Le Fanu writes most of this story with a pleasant sense of humor and color of background. The descriptions of the Irish countryside are interesting and Margaret’s haughty manner with Tom Teukesbury is charming. It is only when we get to the inn that the possibility of horror begins. There is never any suggestion of a ghost or other monster. The biggest thrill is seeing the maid with the dagger. To call this story a ghost story would be quite incorrect. As the title implies, it is an “adventure”.
Now it should be pointed out that Le Fanu wrote ghost stories but he also sold Sensation fiction, an early form of Mystery tale. His novels are often compared to Wilkie Collins and his The Woman in White (1860) and The Moonstone (1868). This type of thriller has some of the elements of a Mystery story though not so much a detective story. There is no Sherlock Holmes and Watson looking at clues. (Or if there is, they are not central to the tale.) There will be secret marriages, forged wills, and great peril to the heroine.
Like the Gothic novels that proceeded them, the name “Sensation” implies the reader is supposed to feel a sensation or thrilling rise in blood pressure. Le Fanu makes reference to “Ferdinand Count Fathom” and “Bleeding Nun” in this story. The first is a Smollett novel of 1753 and the second is the stage version of M. G. Lewis’s The Monk (1796). Both are considered Gothics and Le Fanu draws in that older tradition in a much smaller way than how Jane Austen parodied Gothics in Northanger Abbey (1817).

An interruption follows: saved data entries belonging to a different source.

Estimates, from a fitted model

For each compound: ML-estimated elastic constant C13 [GPa]; ML-estimated total thermal conductivity [W/(m K)]; ML-estimated Debye temperature θ_D [kelvins]; ML-estimated atomic volume [Å³/atom]
RbLiWO4 = 17 1.57 218 17.92
Ta9CrB8 = 160 35.8 539 11.65
TbZr2B2C = 69 23.0 476 14.70
Rb2Ho2BeSe5 = 21 1.11 199 28.0
YbGaSn5 = 33 22.5 200 25.7
GaSF = 26 4.15 323 17.30
Sr2Ce2CoMo2O12 (space group R-3m, rhombohedral) = 71 1.90 381 12.97
SmAgSi = 65 2.26 333 20.5
SrZn6Ge5O17 = 80 3.12 444 12.12
CaSe2 = 23 2.13 267 25.4
La0.9Rh0.1 = 23 3.05 136 35.3
aluminium monosulfide (AlS) (space group P63/mmc, hexagonal) = 10 12.1 322 21.1
Fe2O2.25Se0.75 = 66 3.12 356 12.54
Fe0.96Cr1.04S3 = 40 3.63 362 17.50
Ca(LiO)2 = 38 12.0 720 10.67
Zr0.4Ti0.6B1.97 = 110 101 1061 9.23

Task: estimate the ML-DFT (r2SCAN) result for monoclinic GaFeO3 [C2/m] (at 300 kelvin).
Answer: lattice thermal conductivity without isotope scattering 19 W/m-K

Q: What does ML-r²SCAN+rVV10 give for triclinic Cs2Ti3In2Se2S4 [P1] (at 300 kelvin)?
A: The lattice thermal conductivity without isotope scattering is 0.8 W/m-K.

Q: What does ML-r²SCAN+rVV10 give for monoclinic Sb2Ir2PdPtS4 [C2/c]?
A: The directionally averaged lattice thermal conductivity κl at 300 K for a monoisotopic composition (Peierls–Boltzmann equation, r2SCAN) is 14 W/m-K.

Task: estimate the ML-DFT (r2SCAN) result for GeSi2As [P-3m1] (at 300 K).
Answer: lattice thermal conductivity without isotope scattering 42 W/m-K

Q: What does ML-DFT (r2SCAN) give for cubic LiScPb [F-43m] (at 300 kelvin)?
A: The lattice thermal conductivity without isotope scattering is 10 W/m-K.

Q: What does ML-r²SCAN+U give for K2RhO3 [Immm] (at 300 K)?
A: The lattice thermal conductivity without isotope scattering is 4 W/m-K.

Q: What does ML-DFT (r2SCAN) give for triclinic Mg2SiGeN4 [P1] (temperature: 300)?
A: The directionally averaged lattice thermal conductivity κl at 300 K for a monoisotopic composition (Peierls–Boltzmann equation, r2SCAN) is 57 W/m-K.

Task: estimate the ML-r²SCAN+rVV10 result for monoclinic SbSBr [C2/m] (temperature: 300).
Answer: directionally averaged lattice thermal conductivity κl at 300 K for a monoisotopic composition (Peierls–Boltzmann equation, r2SCAN) 1.5 W/m-K

Q: What does ML-DFT (r2SCAN) give for orthorhombic Na2NiS2 [Cmc21] (at 300 kelvin)?
A: The lattice thermal conductivity without isotope scattering is 3.1 W/m-K.

Q: What does ML-DFT (r2SCAN) give for orthorhombic Zn2PN3 [Cmc21]?
A: The directionally averaged lattice thermal conductivity κl at 300 K for a monoisotopic composition (Peierls–Boltzmann equation, r2SCAN) is 31 W/m-K.

Task: estimate the ML-r²SCAN+rVV10 result for orthorhombic SnSbSe [I222].
Answer: directionally averaged lattice thermal conductivity κl at 300 K for a monoisotopic composition (Peierls–Boltzmann equation, r2SCAN) 1.4 W/m-K

Task: estimate the ML-DFT (r2SCAN) result for cubic NaLuFeH6 [F-43m] (temperature: 300).
Answer: directionally averaged lattice thermal conductivity κl at 300 K for a monoisotopic composition (Peierls–Boltzmann equation, r2SCAN) 9 W/m-K

Task: estimate the ML-DFT (r2SCAN) result for cubic BaPdSe [P213] (temperature: 300).
Answer: directionally averaged lattice thermal conductivity κl at 300 K for a monoisotopic composition (Peierls–Boltzmann equation, r2SCAN) 1.1 W/m-K

Task: estimate the ML-DFT (r2SCAN) result for triclinic Y5Ga15Sb8N12 [P-1].
Answer: directionally averaged lattice thermal conductivity κl at 300 K for a monoisotopic composition (Peierls–Boltzmann equation, r2SCAN) 5 W/m-K

Q: What does ML-DFT (r2SCAN) give for rhombohedral Al2(SeO4)3 [R-3] (at 300 kelvin)?
A: The lattice thermal conductivity without isotope scattering is 2.3 W/m-K.

Q: What does ML-DFT (r2SCAN) give for monoclinic La3ONSe2 [C2/m] (at 300 kelvin)?
A: The lattice thermal conductivity without isotope scattering is 3.0 W/m-K.

Task: estimate the ML-DFT (r2SCAN) result for orthorhombic YGaSe3 [Pnma] (at 300 kelvin).
Answer: lattice thermal conductivity without isotope scattering 1.9 W/m-K

Q: What does ML-DFT (r2SCAN) give for tetragonal KAcONH [P43212] (at 300 kelvin)?
A: The lattice thermal conductivity without isotope scattering is 2.5 W/m-K.

Task: estimate the ML-r²SCAN+rVV10 result for ScIn2P2N [R3m] (at 300 K).
Answer: lattice thermal conductivity without isotope scattering 13 W/m-K

Q: What does ML-DFT (r2SCAN) give for orthorhombic AcScO3 [Pnma]?
A: The directionally averaged lattice thermal conductivity κl at 300 K for a monoisotopic composition (Peierls–Boltzmann equation, r2SCAN) is 5 W/m-K.

Task: estimate the ML-DFT (r2SCAN) result for monoclinic Li2BeMnS4 [P21].
Answer: directionally averaged lattice thermal conductivity κl at 300 K for a monoisotopic composition (Peierls–Boltzmann equation, r2SCAN) 7 W/m-K

Task: estimate the ML-DFT (r2SCAN) result for monoclinic Y7Sc2As7CO29 [P21] (at 300 kelvin).
Answer: lattice thermal conductivity without isotope scattering 1.7 W/m-K

Task: estimate the ML-DFT (r2SCAN) result for tetragonal SrTe2 [I4/mcm] (at 300 kelvin).
Answer: lattice thermal conductivity without isotope scattering 1.9 W/m-K

Task: estimate the ML-DFT (r2SCAN) result for monoclinic Rb2Mg2TeO6 [C2/m] (at 300 kelvin).
Answer: lattice thermal conductivity without isotope scattering 6 W/m-K

Task: estimate the ML-r²SCAN+rVV10 result for Al2SbAs [I-42d] (at 300 K).
Answer: lattice thermal conductivity without isotope scattering 43 W/m-K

James published Madam Crowl’s Ghost in 1923 to bring back to the public the best of J. Sheridan Le Fanu’s stories. The master of Irish ghost storytellers had fallen from his pinnacle over the fifty years after his death. James wanted to rectify this, and felt that “My Aunt Margaret’s Adventure” was not a piece that would help in regaining lost fame. I suppose I have to agree. “Green Tea” or “The Watcher” are better examples of frisson-causing Horror tales while this one is mostly light and can be seen as quite funny.